ProcedureVersion | Run 1 | Run 2 | Run 3 | Run 4 | Run 5 | Average Ms |
0 | 12,413 | 12,496 | 12,716 | 14,143 | 13,873 | 13,128 |
If we were to analyse each individual statement here, we would conclude that we could potentially add an index or two onto SalesOrderHeader to support the order by clauses and to remove bookmark lookups and save some resources there.
But, is there anything else that can be done? As stated before, this routine is simply doing far too much work.
In a procedural language such as C#, VB , C etc.., this kind of looping process is the simplest way for humans to relate multiple sets of data, and it is ingrained into our ''developmental' thoughts very early in our careers. There is nothing wrong, with this per-se but within SQL we have much bigger and better tools readily available to relate datasets and we have to recode our SQL into a state which will enable the optimizer to fully utilize ( and/or even consider) its full range of functionality. Dare I quote Yoda? “You must unlearn, what you have learned”. It’s a bit of a cliché but a statement that does apply very well here.
By using a procedural technique, not only is the order of the data operations hard coded but so has the data-access method that SQL Server will be using. Every operation in the code example is effectively a nested loop operation, which are only generally effective for small datasets, but not large ones. ‘Small’ and ‘large’ are relative terms and rather than a strict number of rows being defined as large or small, we are talking about the relationships between tables. If we are joining 100% of two tables together then a hash or merge join would be more appropriate. Not only that, but parallelism cannot be considered as a possible cost/time saving measure when such looping comes into play.
I would visualise this as running a haulage company and only carrying one package in your van at any one time. To run an efficient operation you need to fully load your van AND plan an efficient route around your drop-off/collection points. If you don’t valuable time and money will be wasted.

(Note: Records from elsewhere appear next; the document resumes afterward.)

First-principles data

According to r2SCAN+U, FeF4 in P212121 has an average Bader volume of Fe of 6.5 Å3 and an average Bader volume of F of 13.7 Å3.
According to r2SCAN shifted to the HSE06 gap, Ra2CmO4 in Pbam has a calculated optical absorption onset relative to E_g of 0.15 eV, a direct absorption edge (α = 10 μm⁻¹) of 1.89 eV, a direct absorption coefficient at 589 nm of 5.4 per μm and an ideal solar cell efficiency for a 0.5 μm thick absorber with direct absorption only of 23.9 %.
At the r2SCAN + SOC level, C13H15ClN2O4 in P-1 shows a SOC-induced valence-band spin splitting of 0.00 meV, a k-linear spin-splitting coefficient of the valence band of 0.00 eV Å, an energy separation of the spin-split conduction bands of 0.00 meV and a SOC-induced spin-splitting parameter α (conduction band) of 0.00 eV Å.
At the DFT-r2SCAN level, SrMgAl in Imma, #74 shows a free-carrier plasma frequency of 4.65 eV, a r.m.s. Fermi speed of 6.14 ×10⁵ m/s, an electrical resistivity times electron MFP of 14.8 ×10⁻¹⁶ Ω m², a lowest plasma frequency ω_p of 3.96 eV, a maximum plasma frequency of 5.54 eV and a ρλ product along the best axis of 11.3 ×10⁻¹⁶ Ω m².
At the r2SCAN+rVV10 level, the 121Sb Mössbauer spectrum of PdSb2F12 in P-1 shows an isomer shift (IS) at the Sb site relative to InSb of 9.40 mm/s, a nuclear quadrupole coupling constant of antimony of 3.83 mm/s, a V_zz at the Sb nucleus of -8.73 ×10²¹ V/m² and a Sb quadrupolar asymmetry parameter η_Q of 0.89.
At the DFT-r2SCAN level, Sc3AlO6 in R-3, #148 shows a formation energy relative to the convex hull of 0.0 meV atom⁻¹, an atomization energy per atom of 6.99 eV/atom and a crystal density of 3.90 g/cm3.
At the r2SCAN+rVV10 level, C13H15NO in P-1, #2 shows a formation energy relative to the convex hull of 104 meV atom⁻¹, an atomization energy per atom of 4.92 eV/atom and a crystal density of 1.35 g/cm3.
According to DFT-r2SCAN, MgRuAl4 in Pmma has an ε_2^inter(0.5 eV) of 37, an ε_2^inter(0.75 eV) of 23, an ε_2^inter(1 eV) of 20, an ε_2^inter(1.25 eV) of 20, an ε_2^inter(1.5 eV) of 24 and an ε_2^inter(2 eV) of 32.
According to r2SCAN+U, BaNiReO6 in C2 has a closest Re–O contact distance of 1.82 Å, a closest Ni–O contact distance of 1.85 Å and a closest Ba–O contact distance of 2.66 Å.
At the DFT-r2SCAN level, Ti4NbNi in P4/mmm shows an ε_2^inter(3 eV) of 16 and an ε_2^inter(5 eV) of 8.2.
According to DFT-r2SCAN, K2Cd3O4 in C2/c, #15 has an electron m* at 22° relative to the c axis of 0.32 m_e, an electron effective mass along the b axis of 0.33 m_e and an effective mass of electrons at an angle of 15° to [101] of 0.34 m_e.
According to DFT-r2SCAN, Y3CSe2 in Immm, #71 has an average Bader volume of Y of 15.2 Å3, an average Bader volume of C of 23.1 Å3 and an average Bader volume of Se of 30.1 Å3.
At the DFT-r2SCAN level, YPt2Al in Pnma, #62 shows an average Bader volume of Y of 14.4 Å3, an average Bader volume of Pt of 26.1 Å3 and an average Bader volume of Al of 6.2 Å3.
At the DFT-r2SCAN level, Ag6SnSb in Pmm2 shows a Fermi-level DOS including spin-orbit effects of 0.22 per eV per atom.
At the DFT-r2SCAN level, WNiRh2 in Pmmn, #59 shows a single-crystal elastic constant C44 of 101 GPa, a single-crystal elastic constant C55 of 95.6 GPa and a single-crystal elastic constant C66 of 95.8 GPa.
According to r2SCAN+rVV10, C12H11Cl2N5O2 in P-1, #2 has an average Bader charge of C of 0.49 e, an average Bader charge of H of 0.13 e, an average Bader charge of O of -1.03 e, an average Bader charge of N of -0.97 e and an average Bader charge of Cl of -0.21 e.
According to DFT-r2SCAN, NiIr3 in P4/mmm, #123 has a free-carrier plasma frequency of 7.45 eV, a r.m.s. Fermi speed of 5.47 ×10⁵ m/s, an electrical resistivity times electron MFP of 5.23 ×10⁻¹⁶ Ω m², a lowest plasma frequency ω_p of 6.91 eV, a maximum plasma frequency of 7.71 eV and a ρλ product along the best axis of 4.94 ×10⁻¹⁶ Ω m².
According to DFT-r2SCAN, La2MgGa4Al3 in P-4m2, #115 has a single-crystal elastic constant C11 of 106 GPa, a single-crystal elastic constant C12 of 45.2 GPa, a single-crystal elastic constant C13 of 54.5 GPa, a single-crystal elastic constant C33 of 114 GPa, a single-crystal elastic constant C44 of 51.6 GPa and a single-crystal elastic constant C66 of 44.0 GPa.
According to r2SCAN+rVV10, Cu2CdI4 in P-42m, #111 has a formation energy relative to the convex hull of 32 meV atom⁻¹, an atomization energy per atom of 2.58 eV/atom, a crystal density of 5.49 g/cm3 and a SOC-corrected formation energy of -0.368 eV/atom.
According to DFT-r2SCAN, Rb2SiH2F4 in C2/m, #12 has a shear modulus μ of 12.3 GPa, a tensile modulus of 31.8 GPa, a Poisson coefficient of 0.29, a crystal density of 3.45 g/cm3, an inverse volume compressibility of 23.3 GPa and an A_U of 2.7.
At the DFT-r2SCAN level, ZrTa5Ru6 in P2/m shows a Fermi-level DOS including spin-orbit effects of 0.62 per eV per atom and a cohesion energy calculated with SO coupling of 7.07 eV/atom.
At the DFT-r2SCAN level, LaPdPtAl in R3m shows an average Bader volume of La of 21.8 Å3, an average Bader volume of Pd of 24.1 Å3, an average Bader volume of Pt of 28.7 Å3 and an average Bader volume of Al of 8.8 Å3.
According to DFT-r2SCAN, the Mössbauer hyperfine parameters of 99Ru in CaRu2Ge2 in Fddd, #70 has a Ru Mössbauer shift δ (w.r.t. Ru metal) of -0.38 mm/s, a nuclear quadrupole coupling constant of ruthenium of 0.71 mm/s, a V_zz at the Ru nucleus of 9.19 ×10²¹ V/m² and a Ru quadrupolar asymmetry parameter η_Q of 0.01.
At the DFT-r2SCAN level, SmAgSi in P-62m, #189 shows a resistivity–mean free path product along the worst axis of 149 ×10⁻¹⁶ Ω m².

Calculated properties

Task: estimate the PBE result for rock-salt ZrN in Fm-3m (remark: without LO-TO splitting).
Answer: highest Γ-point phonon frequency 477 cm^-1

Task: estimate the PBE result for CoGe in Pm-3m (fixed RuGe cell).
Answer: average distance from each atom to its closest neighbor 2.630 angstrom and ⟨d_NN⟩ (Co site, 8-fold coordination) 2.630 angstrom

Q: What does Stillinger-Weber (force field) give for ZnS in P3m1 (+1.6% uniaxial deformation along [1-100])?
A: The atomic volume is 19.8 Å³ per atom.
Experimentally, unstrained ZnS (8-layer polytype, P63mc) has a volume of 19.71 Å³/atom (diffraction).

Task: estimate the PBE result for YPdGe in F-43m.
Answer: K_0 88 GPa

Q: What does MACE-MPA-0 (machine-learned potential) give for ZrTi3O8 in P-4m2 (at 12 GPa)?
A: The atomic volume is 11.8 Å³ per atom.

Q: What does revPBE give for TiBiRu2O6 in R3?
A: The DOS near E_F (about ±0.2 eV) is 0.706 states/eV per atom.

Task: estimate the LDA result for 2H-GaSb.
Answer: K_0 56 GPa
Measurements on GaSb (F-43m) find a bulk modulus of 56 GPa (polycrystal, 298 K).

Task: estimate the r2SCAN result for Al2NP in P-4m2 (fixed Ga2NP cell) (remark: without LO-TO splitting).
Answer: highest Γ-point phonon frequency 496 cm^-1

Q: What does rev-vdW-DF2 give for Sc2Ge2Se5 in P-3m1?
A: The CBM effective mass is 0.24 m₀.

Task: estimate the HSEsol result for CO2 in Fd-3m.
Answer: calculated bandgap 5.77 eV

Q: What does PBE give for WReO6 in P4/mmm (-3.6% biaxial strain in the (001) plane) (remark: doubtful)?
A: The shortest O nearest-neighbour distance is 1.831 angstrom.

Q: What does r2SCAN give for Ru2PtNi in P3m1 (biaxially strained by -1.5% in the (0001) plane)?
A: The atomic volume is 13.2 Å³ per atom.

Task: estimate the MACE-MPA-0 (machine-learned potential) result for ordered Sn0.4Si0.1Ge0.5 in R3m.
Answer: formation energy from the elements 0.08 eV/atom

Task: estimate the PBE+D3 result for ordered In0.5Ga0.5Se0.5Te0.5 in P-6m2 (+2.4% uniaxial deformation along [11-20]).
Answer: energy relative to the unstrained structure 2.954 meV atom⁻¹ and uniaxial stress (+ tensile, − compressive) 1.263 GPa

Task: estimate the PBE+U result for Na8Fe5O10 in Cm.
Answer: net spin moment 0.78 μ_B/atom

Q: What does PBE give for CaNb2O6 in Fm-3m?
A: The transverse wave speed c_T in a polycrystalline solid is 4.801 km s⁻¹ and the elastic Debye temperature θ_D is 665.0 K.

Task: estimate the PBE result for ZrGeO4 in P-4m2.
Answer: formation energy from the elements -2.28 eV/atom

Task: estimate the PBE result for scheelite CaWO4 (biaxially strained by -2% in the (001) plane).
Answer: atomic volume 13.2 Å³ per atom
Experimentally, unstrained CaWO4 (I41/a) has a volume of 13.02 Å³/atom (298 K, diffraction).

Q: What does r2SCAN give for Ni4GeSi3 in P21 (at 10 GPa)?
A: The DOS near E_F (about ±0.4 eV) is 0.325 states/eV per atom.

Q: What does PBE give for CaGaSnH in P3m1?
A: The min. optical phonon freq. at Γ (imag. as negative) is 118.1 cm^-1.

Task: estimate the PBE result for Ga2Al5P2As5 in R3m (-4.5% uniaxial deformation along [1-100]).
Answer: average transverse strain 1.143 %

Task: estimate the PBEsol result for CdPbSe2 in R-3m (fixed MgPbSe2 cell).
Answer: average distance from each atom to its closest neighbor 2.851 angstrom and ⟨d_NN⟩ (Cd site, 6-fold coordination) 2.801 angstrom

Q: What does PBEsol give for Lu2S3 in R-3c (+1% uniaxial deformation along [11-20])?
A: The lattice parameter a is 6.663 angstrom, the unit-cell parameter c is 17.96 angstrom, the calculated density is 6.391 g/cc, the average distance from each atom to its closest neighbor is 2.629 angstrom, the shortest Lu nearest-neighbour distance is 2.629 angstrom and the longest center-to-vertex distance in the Lu coordination polyhedron is 2.703 angstrom.
As measured, unstrained Lu2S3 (corundum, R-3c) has a density of 6.26 g/cm³. As measured, unstrained Lu2S3 (ε, Al2O3 structure, R-3c) has a = 6.722, c = 18.16 Å.

Q: What does PET-MAD-S 1.6 (machine-learned potential) give for Cs2AgBiSb2 in P-4m2?
A: The formation energy from the elements is -0.36 eV/atom.

Task: estimate the r2SCAN+D3(BJ) result for Bi3V3N8 in Pm (-2.4% uniaxial deformation along [100]).
Answer: calculated bandgap 0.44 eV

Task: estimate the PBEsol result for ordered Ge1.5Si1.5N4 in P-6 (biaxially strained by -1% in the (0001) plane).
Answer: atomic volume 11.2 Å³ per atom

Task: estimate the RPBE result for a freestanding sheet of ZrSSe (fixed SnSSe cell).
Answer: IP 5.85 eV

Task: estimate the PBE result for RuZr2N3 in P-3m1.
Answer: atomic volume 11.2 Å³ per atom

Q: What does r2SCAN give for Si3C2Ge in I-4m2?
A: The DOS near E_F (about ±0.2 eV) is 0.188 states/eV per atom.

Q: What does r2SCAN give for YInN2 in Cmmm (remark: doubtful: it includes the strain energy of another functional's geometry)?
A: The formation energy from the elements is -0.98 eV/atom.

Task: estimate the MS2 result for cubic perovskite PbSnO3 (structure relaxed from Pmmm at 4 GPa).
Answer: ΔH relative to Pm-3m 0.00 meV atom⁻¹

Q: What does WC give for Fe2GaO4 in Imma (-1% biaxial strain in the (100) plane)?
A: The net spin moment is 0.07 μ_B/atom.
Measurements on unstrained Fe2GaO4 (spinel, Fd-3m) find a saturation moment per atom of 0.679 μB (quenched).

So, starting from the inside and working out, let’s see how much of the code we can change / replace to create a better performing set based solution.
The first piece of code to be addressed is:
SELECT @CustomerTotalDue = SUM(TotalDue) FROM sales.salesorderheader WHERE CustomerID =@CustomerID SELECT @ShippedTotal = SUM(totalDue) FROM sales.SalesOrderHeader WHERE CustomerID =@CustomerID AND Status= 5
What we have here are two very similar pieces of code reading from the same table, Sales.SalesOrderHeader, the only difference being the filter of “Status =5” to sum up the TotalDue of the orders that have shipped.
Note that at present all the orders in the table have a status of 5, so that”Select count(*) from SalesOrderHeader” and “select count(*) from SalesOrderHeader” where status =5 give the same result. This means that @CustomerTotalDue and @ShippedTotal will have the value.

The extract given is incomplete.